The characters in the novel are strong and resilient. There’s humour and courage and wit in this beautifully written novel which has been called one of the books of the century.

I re-read it every couple of years and I always find something new in the gritty and heart-warming story of a young girl who, despite poverty, grows up learning how to live with hope in her heart.

 

Alex McLeish

Former Scotland footballer and manager

I enjoy reading really powerful military thrillers you can get your teeth into. I’ve especially liked books by Tom Clancy – ones like Patriot Games and The Sum Of All Fears are fantastic page-turners.

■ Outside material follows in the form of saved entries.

First-principles data

With hybrid DFT (HSE06), we obtain for an AuAl(010) slab (Pnma) (film thickness 7.0 Å) (remark: doubtful) a N(E) within ~0.2 eV of EF of 0.258 states/eV per atom. Calculations on the (010) surface of InAl2N3 (Cc) (4.9 Å film) with r2SCAN+D3(BJ) yield an ionization potential (IP) of 4.86 eV. Calculations on PtCdAg3 (Cm) with DFT (PBEsol) yield a N(E) within ~0.4 eV of EF of 0.301 states/eV per atom and an E_mix (ref. PtAg4 and PtCd4, both I4/m) of -49.20 meV per atom. Calculations on neutral interstitial magnesium in ordered Mg0.4Cd0.6S0.8Te0.2 (R3m) (40 atoms per supercell) with r2SCAN+D3(BJ)-ATM yield a calculated largest spacing between adjacent energy levels near the Fermi level of 1.724 eV and a calculated E_gap (HOMO-LUMO) of 0.000 eV. Calculations on an ultrathin sheet of MoReS3Te (Pmn21) (layer count 4) with r2SCAN+D3(BJ)-ATM (remark: doubtful) yield a vacuum work function of 4.48 eV. With BEEF-vdW, we obtain for a Mg6PtGa2(10-10) slab (P-62m) (film thickness 13.4 Å) (remark: doubtful) a N(E) within ~0.2 eV of EF of 0.350 states/eV per atom. Calculations on a RbH2OF(010) slab (Pnma) (film thickness 6.2 Å) with BLYP (remark: doubtful: it includes the strain energy of another functional's geometry) yield a surface energy of 0.19 J/m². With hybrid DFT (HSE06), we obtain for a MgHgZnTe3(010) slab (Cm) (film thickness 6.7 Å) an ionization potential (IP) of 5.76 eV. With DFT (LDA), we obtain for an ordered Rb0.4Na0.6Br(010) slab (C2/m) (film thickness 6.7 Å) an ionization potential (IP) of 5.25 eV. With DFT (PBEsol), we obtain for Hf6CN5 (C2/m) a volume of 11.5 Å3/atom. With HSE06+D3(BJ), we obtain for iodine incorporated on the tellurium sublattice (next to 2 Hf and 1 Zr) in ordered Hf0.75Zr0.25S1.25Te0.75 (Pm) (1 out of 6) a calculated largest spacing between adjacent energy levels near the Fermi level of 0.256 eV and a calculated E_gap (HOMO-LUMO) of 0.000 eV. With MACE-MPA-0+D3(BJ) (machine-learned potential), we obtain for a neutral missing iodine atom in ordered Rb0.5K0.5Br0.5I0.5 (P4/mmm) (32-atom supercell, elemental reference states) a ΔEf of 3.36 eV. With MACE-MPA-0 (machine-learned potential), we obtain for a Gd2CoAl4Ge2(001) slab (I4/mmm) (film thickness 9.7 Å) a surface energy of 0.63 J/m². Calculations on the (11-20) surface of BaCuBi (P-6m2) (6.9 Å film) with r2SCAN+SOC yield a surface energy of 0.65 J/m². Calculations on Pd8Au2Te (C2/m) with DFT (r2SCAN) yield a volume of 15.9 Å3/atom. With DFT (PBEsol), we obtain for a Sc2AuAl3(10-10) slab (P63/mmc) (film thickness 9.3 Å) a N(E) within ~0.2 eV of EF of 0.903 states/eV per atom. With PET-OMAD-S (machine-learned potential), we obtain for ordered AgNbSe2.5S0.5 (Amm2) an aggregate shear-wave velocity VS of 1.987 km s⁻¹ and a Debye temperature (elastic) of 245.4 K. With DFT (r2SCAN), we obtain for a manganese disilicide(001) slab (I4/mmm) (film thickness 11.0 Å) a magnetic moment per atom of 0.65 Bohr magnetons per atom. Calculations on aluminum incorporated on the zinc sublattice in CaZnGe (P63/mmc) (1 out of 8) with DFT (r2SCAN) yield a lattice constant a of 4.240 Å, a c lattice constant of 8.424 Å, a mean dopant–neighbour distance over the 3 closest atoms of 2.465 Å and a volume change per atom of 1.116 %. Calculations on a Mg2Sc6N(111) slab (Fm-3m) (film thickness 15.7 Å) with hybrid DFT (HSE06) yield a calculated band-gap energy of 0.00 eV. With DFT (LDA), we obtain for neutral interstitial carbon in V5P3 (P63/mcm) (32-site supercell, μ_P at the P-rich limit) (remark: doubtful: it includes the strain energy of another functional's geometry) a ΔEf of -1.54 eV. With DFT (PBEsol), we obtain for an ultrathin sheet of NbPtS2Se2 (Pm) (layer count 3) a N(E) within ~0.2 eV of EF of 0.532 states/eV per atom. Calculations on the (11-20) surface of Al4N2PAs (P3m1) (5.3 Å film) with DFT (PBEsol) yield a surface energy of 0.68 J/m². With r2SCAN+SOC, we obtain for a MgTaPt2(110) slab (P4/mmm) (film thickness 10.1 Å) (remark: doubtful: it includes the strain energy of another functional's geometry) a surface energy of 2.06 J/m².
Within rigid-ion Morse (force field), gahnite (ZnAl₂O₄) (uniaxial ε_[111] = -2.25%, ε⊥ = 0) is found to have an energy relative to the unstrained cell of 5.989 meV/atom and a uniaxial stress, positive in tension of -9.225 GPa.

rock-salt SrO (Fm-3m) (+2.25% uniaxial strain along [001]) was studied in LDA, where its energy relative to the unstrained cell equals 4.437 meV/atom and its uniaxial stress, positive in tension equals 3.719 GPa.

Within LDA, Sc2Se3 (Immm) (-0.5% uniaxial strain along [010]) is found to have an energy relative to the unstrained cell of 0.302 meV/atom and a uniaxial stress, positive in tension of -0.856 GPa.

In4N2PSb (P3m1) (-3% biaxial strain in the (0001) plane) was studied in GAM (remark: doubtful), where its energy relative to the unstrained cell equals 12.64 meV/atom.

Within HSE06, Sc3Co2Ga (P4/mmm) (-3.6% uniaxial strain along [001]) (remark: doubtful) is found to have an energy relative to the unstrained cell of 9.894 meV/atom.

Within MACE-MPA-0 (machine-learned potential), GaBiO₄ (Cmmm) ([100], [001] shear strain component = +2.25%) is found to have an energy relative to the unstrained cell of 0.900 meV/atom and a shear stress of 1.030 GPa.

Ge3S5Se (Cm) (+3% biaxial strain in the (001) plane) was studied in SCAN+rVV10, where its energy relative to the unstrained cell equals 8.647 meV/atom and its mean in-plane stress, positive in tension equals 2.114 GPa.

CdZn₃Se₂Te₂ (Pm) ((010) in-plane biaxial strain of -3.6%) was studied in r²SCAN, where its energy relative to the unstrained cell equals 21.78 meV/atom and its mean in-plane stress, positive in tension equals -3.591 GPa.

Within SOGGA11, zinc-blende MgSe (F-43m) (+0.8% biaxial strain in the (001) plane) (remark: doubtful: the cells may be in different spin or electronic states, so their differences needn't come from the stated change) is found to have an energy relative to the unstrained cell of -7.300 meV/atom and a mean in-plane stress, positive in tension of 0.036 GPa.

Within LDA, LiBeAs (P4/nmm) ((100) in-plane biaxial strain of -3%) is found to have an energy relative to the unstrained cell of 13.21 meV/atom and a mean in-plane stress, positive in tension of -5.420 GPa.

Within rev-vdW-DF2, AlBN₂ (Cm) ((010) in-plane biaxial strain of +1%) is found to have an energy relative to the unstrained cell of 2.542 meV/atom and a mean in-plane stress, positive in tension of 4.737 GPa.

rock-salt GaN (Fm-3m) (+4.5% biaxial strain in the (110) plane, other dimensions held) was studied in TM, where its energy relative to the unstrained cell equals 57.77 meV/atom and its mean in-plane stress, positive in tension equals 21.41 GPa.

Within GGA-PBEsol, orthorhombic LaScO₃ (Pnma) ((001) in-plane biaxial strain of +1.6%) is found to have an energy relative to the unstrained cell of 5.336 meV/atom and a mean in-plane stress, positive in tension of 4.008 GPa.

Within r²SCAN, BeZnS₂ (R3m) ((0001) in-plane biaxial strain of -1.6%) is found to have an energy relative to the unstrained cell of 5.397 meV/atom and a mean in-plane stress, positive in tension of -3.050 GPa.

Within MS-PBEl, Ca₂SSe (R3̄m) (ε_[0001] = -1.5%, uniaxial) is found to have an energy relative to the unstrained cell of 1.381 meV/atom and a uniaxial stress, positive in tension of -1.179 GPa.

Within Stillinger-Weber (force field), CdZn₄SeTe₄ (R3m) ((101̄0) in-plane biaxial strain of +2.4%) is found to have an energy relative to the unstrained cell of 8.740 meV/atom and a mean in-plane stress, positive in tension of 2.074 GPa.

In₃Al₂P₂As₃ (R3m) ((0001) in-plane biaxial strain of -1%) was studied in GGA-PBEsol, where its energy relative to the unstrained cell equals 2.176 meV/atom and its mean in-plane stress, positive in tension equals -1.419 GPa.

Within HSE06, rock-salt ZrN (Fm3̄m) ([001], [110] shear strain component = +6.75%) (remark: doubtful) is found to have an energy relative to the unstrained cell of 20.91 meV/atom.

GaAl₂BP₄ (R3m) ((0001) in-plane biaxial strain of +1.2%) was studied in r²SCAN, where its energy relative to the unstrained cell equals 3.379 meV/atom and its mean in-plane stress, positive in tension equals 2.420 GPa.

B₄P₂AsSb (P4̄m2) (ε_[001] = -3%, uniaxial) was studied in GGA-PBEsol, where its energy relative to the unstrained cell equals 9.486 meV/atom and its uniaxial stress, positive in tension equals -7.335 GPa.

Within GGA-PBEsol, Mg₂Cd₃Se₃Te₂ (R3m) (uniaxial ε_[0001] = -3.6%, ε⊥ = 0) is found to have an energy relative to the unstrained cell of 8.734 meV/atom and a uniaxial stress, positive in tension of -2.619 GPa.

Within r²SCAN, InGaPAs (Pmm2) (ε_[001] = -1.2%, uniaxial) is found to have an energy relative to the unstrained cell of 0.828 meV/atom and a uniaxial stress, positive in tension of -0.856 GPa.

Bi₂OS₂ (Ibam) ([100], [001] shear strain component = +1.5%) was studied in PET-OMAD-S+D3(BJ) (machine-learned potential), where its energy relative to the unstrained cell equals 0.386 meV/atom and its shear stress equals 0.401 GPa.

Within GGA-PBEsol, YSc₂InN₄ (I4/mmm) (ε_[110] = +1%, uniaxial) is found to have an energy relative to the unstrained cell of 1.127 meV/atom and a uniaxial stress, positive in tension of 2.955 GPa.

SrCa5O6 (C2/m) (-1% biaxial strain in the (001) plane) was studied in SevenNet-0 (machine-learned potential), where its energy relative to the unstrained cell equals 1.920 meV/atom and its mean in-plane stress, positive in tension equals -2.110 GPa.

SrMgZn₂F₈ (Cmmm) ((001) in-plane biaxial strain of +0.8%) was studied in GGA-PBEsol, where its energy relative to the unstrained cell equals 0.702 meV/atom and its mean in-plane stress, positive in tension equals 1.066 GPa.

Mg₂CdZnO₄ (P4̄m2) (ε_[001] = +1%, uniaxial) was studied in optPBE-vdW, where its energy relative to the unstrained cell equals 0.184 meV/atom and its uniaxial stress, positive in tension equals 0.496 GPa.

cubic Na₃Sb (Fm3̄m) (ε_[001] = -0.5%, uniaxial) was studied in vdW-DF3-opt1, where its energy relative to the unstrained cell equals 0.023 meV/atom and its uniaxial stress, positive in tension equals -0.047 GPa.

Sn₂GeSi (Fmm2) ((100) in-plane biaxial strain of -1%) was studied in GFN1-xTB (tight binding) (remark: doubtful: it relaxed to a cell whose proportions differ from the given one's by over 8%), where its energy relative to the unstrained cell equals 0.595 meV/atom and its mean in-plane stress, positive in tension equals -0.330 GPa.

Within PET-OMat-S (machine-learned potential), LiAgGa₂Te₄ (I4̄) (ε_[110] = +1.2%, uniaxial) is found to have an energy relative to the unstrained cell of 0.555 meV/atom and a uniaxial stress, positive in tension of 0.464 GPa.

Within GFN1-xTB (tight binding), GaAl3As2PSb (Pm) (+1% biaxial strain in the (001) plane, other dimensions held) is found to have an energy relative to the unstrained cell of 2.213 meV/atom and a mean in-plane stress, positive in tension of 1.497 GPa.

Within PET-MAD-S 1.6 (machine-learned potential), Be3Zn3S5Se (P3m1) (-2% biaxial strain in the (0001) plane) is found to have an energy relative to the unstrained cell of 7.741 meV/atom and a mean in-plane stress, positive in tension of -3.651 GPa.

Recently I’ve read two books by an author called DC Alden. One is called The Angola Deception, which is a tense thriller.

The other of his I like is Invasion, a good yarn about the UK being under attack. It kept me gripped from first page to last.

 

Former Rangers manager Alex McLeish (SNS Group / Alan Harvey)
Former Rangers manager Alex McLeish (SNS Group / Alan Harvey)

 

Allan Stewart

Actor and panto star

I am a big fan of Peter James’ series of Roy Grace crime novels.

I met Peter many years ago and started reading his books, and after that he then started the Roy Grace series.

The first one is called Dead Simple and I was hooked from the beginning.

I feel as if I know Roy Grace and all the characters.

In fact I get a little depressed when I finish each book.

My memory is so useless I’m thinking of starting all over again with the first one.

I’m doing Cinderella at the King’s Theatre in Edinburgh – and it’ll be perfect to read during the breaks.

 

Fiona Gibson

Journalist and author of The Woman Who Met Her Match

At 20 years old, way back in the ’80s, Nina Stibbe left her home in Leicestershire to be a nanny to two boys.

Nina found time to write hilarious letters to her sister Victoria back home, detailing everyday life in the Wilmers household. Victoria kept all the letters – and Love, Nina is the result.

My husband bought it for me and I have read it at least three times since – I just adore it. Some incidents like when the boys’ formidable mother, magazine editor Mary-Kay, is appalled by the rustling noise made by her new coat, make me crease up every time.

It’s a joy, a tonic and a treat.

 

 

Marc Lambert

CEO of Scottish Book Trust

Russell Hoban’s The Mouse and His Child tells the story of two discarded clockwork mice, a father and son, who must go on a great adventure through the city’s rubbish dump in search of redemption.

They encounter many strange creatures, some benign, some terrifying.

The world Hoban depicts is cruel, but it is ultimately transformed by love and courage.

It is a timeless, wondrous classic.

 

David Sole

Former Scotland rugby captain

My choice is A Thousand Splendid Suns by Khaled Hosseini. I loved Hosseini’s first book The Kite Runner but this second book was even better.

It is beautifully written and tells a heart-wrenching story in the context of a culture that I have no knowledge of whatsoever.

The plot twists and turns and I simply found it almost impossible to put down. It takes you on an emotional rollercoaster, leaving you both exhausted and exhilarated as you finish – not many books have such a profound impact.

 

Craig Robertson

Crime writer and author of Murderabilia

The Black Dahlia by James Ellroy. If there was one novel that made me want to write dark, obsessive, brutal books peopled with flawed protagonists then Dahlia was it. The real-life murder of a young woman, Elizabeth Short, in 1947 Los Angeles, is the beginning of a brilliant novel.

The setting is irresistible. Dive bars, seedy motel rooms and guys on the make, bebop jazz, mobsters and two-fisted cops on the take, cheap liquor and depravity in the sweltering heat of a Californian summer.